Thursday, December 06, 2007

ding dong merrily on high

I'm struggling lately with feelings of low self worth. I've always struggled with this stuff, as long as I can remember but recently I've felt it more than usual. I do remember being about 6 or so and feeling that I wasn't good enough for my family or friends or school or anyone and those feelings have always been with me ever since. I look back now and know why and how I started feeling like shit about myself but you know..24 odd years of feeling that is a long time to turn a habit into something ingrained. The truth of the matter is that I've never known what it's like to feel that sense of 'this one person in the world accepts me for who I am' - which I'm imagining that most people feel at SOME point in their lives even if it's from their parents or a lover or good friend or offspring etc. Part of this I can credit to my upbringing and part of it probably goes to myself for actually NOT being good enough. I may be self critical but I'm also extremely self reflective and not unfairly either. I do tend to see things as they are, in the harshest possible light, without any kind of rosy glow. It's also true that no one could ever tell me anything to my face or behind my back that I haven't ready flogged myself about a million times already. I've thought of everything already.

Reality; for all my imagination and fanciful thoughts I'm extremely good at it.

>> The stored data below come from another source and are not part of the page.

Computed values

HSE06 hybrid DFT gives Li₃SbSe₂Te₂ in Cmm2 a frequency of the lowest Γ-point optical mode (negative values denote imaginary frequencies) of 45.12 1/cm.
r2SCAN meta-GGA gives W₃N in P6₃22 a formation energy from the elements of 0.0 eV/atom.
GGA-PBEsol predicts that ZrSn₂O₆ in P3̄1m has a computed E_g (direct) of 3.139 eV.
GGA-PBEsol gives Co₂Zn₂Ge in P3̄m1 an average DOS within approximately ±0.2 eV of the Fermi level of 0.615 states/eV per atom, a modulus of rigidity (Hill average) of 62.26 GPa, a VRH Young's modulus of 164.2 GPa, an elastic constant C11 of 256.4 GPa, an elastic constant C12 of 131.7 GPa and an elastic constant C13 of 76.58 GPa.
HSE06 hybrid DFT gives TiNbMoPt in F-43m a cell volume per atom of 16 Å^3/atom.
GGA-PBEsol predicts that Mg₂Zn₃CdS₂Se₄ in P1 (-1.5% equibiaxial strain in (100)) (remark: without LO-TO splitting) has a highest phonon wavenumber at q = 0 (without LO–TO splitting) of 358 1/cm.
HSE06 hybrid DFT gives Cs₂KAlCl₆ in Fm3̄m (with the lattice vectors of Cs₂KScCl₆) a computed energy band gap of 5.7 eV.
r2SCAN+D3(BJ) predicts that KSnFI2 in P21/m (-1.5% biaxial strain in the (001) plane) has a strain energy per atom of 1.455 meV per atom and a half-trace of the in-plane stress tensor (compression negative) of -0.502 GPa.
HSE06 hybrid DFT predicts that WAlO₄ in C2/m (-0.5% equibiaxial strain in (010)) has a computed E_g (direct) of 2.394 eV, a strain energy per atom of 0.828 meV per atom and a half-trace of the in-plane stress tensor (compression negative) of -2.664 GPa.
DFT-LDA predicts that CaAl₂S₄ in Cccm (remark: doubtful) has a harmonic mean of the directional hole effective masses of 0.767 m₀.
BEEF-vdW predicts that ordered In₀.₆Ga₀.₄Sb in Cm has a cell volume per atom of 35 Å^3/atom.
r2SCAN meta-GGA predicts that ordered Sr₀.₅Ca₀.₅S in P4/mmm (+3% equibiaxial strain in (001)) has a cell volume per atom of 27 Å^3/atom.
GGA-PBEsol gives Ga₃Al₂P₃Sb₂ in Imm2 (-1% equibiaxial strain in (001)) (remark: without LO-TO splitting) a highest phonon wavenumber at q = 0 (without LO–TO splitting) of 418 1/cm.
r2SCAN meta-GGA gives Zr₂Mo₃Ir in R3̄m a frequency of the lowest Γ-point optical mode (negative values denote imaginary frequencies) of 110.7 1/cm.
r2SCAN meta-GGA gives Sr2AlO3H in I4mm (at 12 GPa) a cell volume per atom of 12 Å^3/atom.
vdW-DF3-opt2 gives TiWCoPt in Pmmm a computed energy band gap of 0.0 eV.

Computed values

| Formula | Space group | System | Functional | Calculated smallest direct gap [eV] | expt. |
|---|---|---|---|---|---|
| Ge3SiO8 | Pmmm | - | DFT (PBEsol) | 2.218 | - |
| NaAg3HfSe4 | P-43m | - | HISS | 3.008 | - |
| MgGe₂S₂Se | Immm | - | SCAN0 | 1.982 | - |
| RbScSe₂ | P-3m1 | - | GW (G0W0 from HSE06) | 3.403 | - |
| GaAlN₂ | R3m | uniaxial [11-20] strain of +1% | r2SCAN+D3(BJ) | 3.200 | - |
| hexagonal GST-147 | - | uniaxial [11-20] strain of +0.75% | HSE06 hybrid DFT | 0.523 | - |
| K₄IClBr₂ | I-4 | +0.75% (001) biaxial strain | evGW0@r2SCAN | 7.179 | - |
| Pb₃S₂Se | C2/c | - | r2SCANh | 1.052 | - |
| germanium dioxide | Pbca | in the TiO₂ lattice | r2SCAN meta-GGA | 1.663 | unstrained GeO2 (rutile, P42/mnm): optical gap = 5.35 eV (direct-allowed transition) |
| MgCd₂Zn₄O₇ | Cm | -1% (001) biaxial strain | TASK | 2.141 | - |
| Hf2S3Se | Pm | - | HSE06+D3 | 1.735 | - |
| oxygen | P3₂21 | - | RS-DDH | 8.898 | - |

crystal, space group, case, theory, result, experimental value
Ba2LaBiO6, C2/m, -4.5% uniaxial strain along [010], r2SCAN, E_strained − E_unstrained 15.22 meV atom⁻¹; σ_uniaxial (tensile > 0) -6.398 GPa, -
La2Pd2Sn, Immm, -, r²SCAN+rVV10+SOC, density of electronic states g(E) within roughly 0.2 eV on either side of the Fermi level 0.330 states/eV per atom, -
NbVO5, P4/nmm, -, r2SCAN, heat of formation -2.71 eV/atom, -
triclinic SnCdCu₂S₂TeSe, "P1, no. 1", -, PBEsol, bulk modulus B0 64 GPa, -
tetragonal Co₂YP₂, "I4/mmm, no. 139", "under biaxial strain of -2.4% in the (100) plane, other dimensions fixed", SevenNet-l3i5 (machine-learned potential), frequency of the lowest Γ-point optical mode (negative values denote imaginary frequencies) 168.6 1/cm, -
Cs2KRbSe2, P-4m2, -, HSE03+SOC, conduction-band effective mass 0.34 m_e, -
orthorhombic Zn₃Co₆SiGe₂, "Cmmm, no. 65", -, HISS, calculated electronic band gap 0.00 eV, -
tetragonal PdNbHf, "P4/nmm, no. 129", -, mBEEF, heat of formation -0.49 eV/atom, -
tetragonal WZr₄, "I4/m, no. 87", using the Ta₄W cell parameters, r²SCAN+SOC, density of electronic states g(E) within roughly 0.2 eV on either side of the Fermi level 1.038 states/eV per atom, -
Li3AgBr2, I4/mmm, -, PBEsol, conduction-band effective mass 0.08 m_e, -
trigonal Zn₂CdS₂Se, "P3m1, no. 156", -, r²SCAN+D3(BJ), calculated electronic band gap 1.68 eV, -
orthorhombic Ni₃Pd₂CrP₃, "Amm2, no. 38", -, PBEsol+SOC, density of electronic states g(E) within roughly 0.4 eV on either side of the Fermi level 0.484 states/eV per atom; highest spin moment of any atom 1.891 μ_B; highest atom-resolved orbital moment mL in absolute value 0.012 μ_B, -
tetragonal BeCN₂, "I-4m2, no. 119", external pressure of 5 GPa, r2SCAN, calculated electronic band gap 4.00 eV, -
rhombohedral CsBrF₂, "R-3m, no. 166", -1.5% (0001) biaxial strain, PBEsol, calculated electronic band gap 3.07 eV, -
trigonal AlInN₂, "P3m1, no. 156", external pressure of 7.5 GPa, HSE06, calculated electronic band gap 2.31 eV, "Al0.5In0.5N (alloy, wurtzite, P63mc): optical gap 2.56 eV (film, sputtered on sapphire, degenerate n-type 10^20-10^21 cm-3, Burstein-Moss shifted)"
orthorhombic K₃Cs₂ClI₄, "Immm, no. 71", -, PBEsol, volume per atom 45.9 Å3/atom, -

DFT results

Formula; Space group; Case; Functional; Remark; Result; measured
SrZrZn6Ge3; P-6; -; PBEsol; -; enthalpy of formation -0.29 eV per atom; -
SnSi5Ge6; Pm; -; r²SCAN; -; V/N 22.4 Å³/atom; -
orthorhombic ordered W0.25Mo0.75; Cmmm; -4.5% [010] uniaxial strain; PBEsol; -; calculated band gap 0.00 eV; -
monoclinic Ge2As2S2Te3; Cm; -; LDA; doubtful: the gap is so narrow that the bands may be crossed or inverted; calculated band gap 0.14 eV; -
tetragonal RhAuBi4; I422; -; PBE; -; lowest optical phonon frequency at Γ (imaginary shown as negative) 24.97 cm^-1; -
trigonal Hf3V3C4; P3m1; -; r2SCAN+rVV10; -; DOS near EF (about ±0.2 eV) 0.354 states/eV per atom; -
Sn; Pm-3m; -; r2SCAN+D3(BJ); -; V/N 28.0 Å³/atom; Sn (I41/amd): volume = 27.05 Å³/atom (diffraction)
monoclinic GeSiS2Se2; C2; C2 configuration, 50% heteroatomic pairs; r²SCAN; -; V/N 25.4 Å³/atom; -
monoclinic WVSn2S8; C2/m; -; PET-OMAD-S (machine-learned potential); -; V/N 21.4 Å³/atom; -
Fe2Co3Ni3; P-4m2; -; MEAM (force field); -; bulk elastic modulus 200 GPa; -
cubic calcium hexaboride; Pm-3m; -0.75% [001] uniaxial strain; PBE; -; V/N 10.1 Å³/atom; unstrained CaB6 (Pm-3m): volume = 10.21 Å³/atom (diffraction)
NdFe3B4; Pm; -; PBE; -; net spin moment 0.77 μB/atom; -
DFT results

Formula	Space group	Method	Remark	Formation energy [eV per atom]	experiment
Sc₆Bi₃TeSe₂	C2/m	LDA	doubtful: it includes the strain energy of another functional's geometry	-1.1	-
NbMoTe4	P-6m2	PET-MAD-S 1.6 (machine-learned potential)	doubtful: it includes the strain energy of another functional's geometry	-0.4	-
Y4Al2O	I4/mmm	HSE06	-	-1.1	-
Mg2PtAg	P4/mmm	PET-MAD-S 1.6 (machine-learned potential)	-	-0.6	-
HgCd₄Se₄Te	Imm2	AM05	doubtful: it includes the strain energy of another functional's geometry	-0.5	-
K2NiF4-type Ca₂SiO₄	I4/mmm	rMS-RPBEl	-	-2.8	Ca2SiO4 (phase not stated): formation enthalpy = -538.5 kcal/mol (298 K)
Sn₂Se₃	R-3m	rVV10	-	-0.4	-
Cu5Ga	Cmmm	r²SCAN+D3(BJ)-ATM	-	-0.1	-
B2Al2P3As	P3m1	r²SCAN+rVV10	-	-0.3	-
NaAgIn2S4	I-4	vdW-DF3-opt2	-	-0.7	-
Ti2SSeTe2	Pm	HSE06+D3(BJ)	-	-1.1	-
Zr₅In	Cmmm	LDA	doubtful: it includes the strain energy of another functional's geometry	-0.2	-
ScOBr	Imma	HSE06+D3(BJ)	-	-3.0	-
SrCa₂Te₃	P-3m1	LDA	-	-1.7	-
TaSi	I4₁md	r²SCAN+SOC	doubtful: it includes the strain energy of another functional's geometry	-0.1	-
NaTlI₂	R3m	LDA	-	-1.1	-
First-principles data

Calculations on a Hf atom (bonded to 7 O at 2.04 to 2.27 Å; bonded to the added O; 3.2 Å into the amorphous HfO2 from the electrode's outer plane) at interstitial O (1.5 Å into the amorphous HfO2 from the electrode's outer plane) in a stack of amorphous HfO₂ layer between (001)-oriented TiN electrodes with an additional 5.2 oxygen atoms per square nanometre with r²SCAN ΔSCF (remark: atoms' shifts narrowly missed their lab check; one small model of the interface; the stack has a lower, rebuilt form; includes a wider rearrangement of the stack; atoms move off their sites; the frozen core made Hf's shifts 21% too large in test molecules) yield a Hf 4f BE shift vs. the same atom without the defect of -0.15 eV.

Calculated properties

reedmergnerite (NaSi₃BO₈)
functional: hybrid DFT (HSE06)
theoretical least direct gap: 7.19 eV

CsPbI₂Br (Pnma, #62)
functional: HSEsol
theoretical least direct gap: 2.25 eV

My ability to do this has kept me grounded but it's also given me a serve or two up the back of the head - maybe I'm concussed. Right now, I'm being pounded with shitful (made up word) feelings. Feeling undervalued at work is part of it but not all. The house thing isn't going to plan, there has not been anyone boy-ish around in forever and the friends are starting to dwindle. Family too hasn't kept up the bargain of love and respect and all that nice stuff. Health wise I haven't been right for a while either. I don't know what to say - when it's one or two things that aren't going right for a little while then you can put it down to the alignment of stars but when all is very wrong for a very long time then one asks themselves Maybe I really don't deserve any of that nice stuff that normal people have, and the old favourite what's the point?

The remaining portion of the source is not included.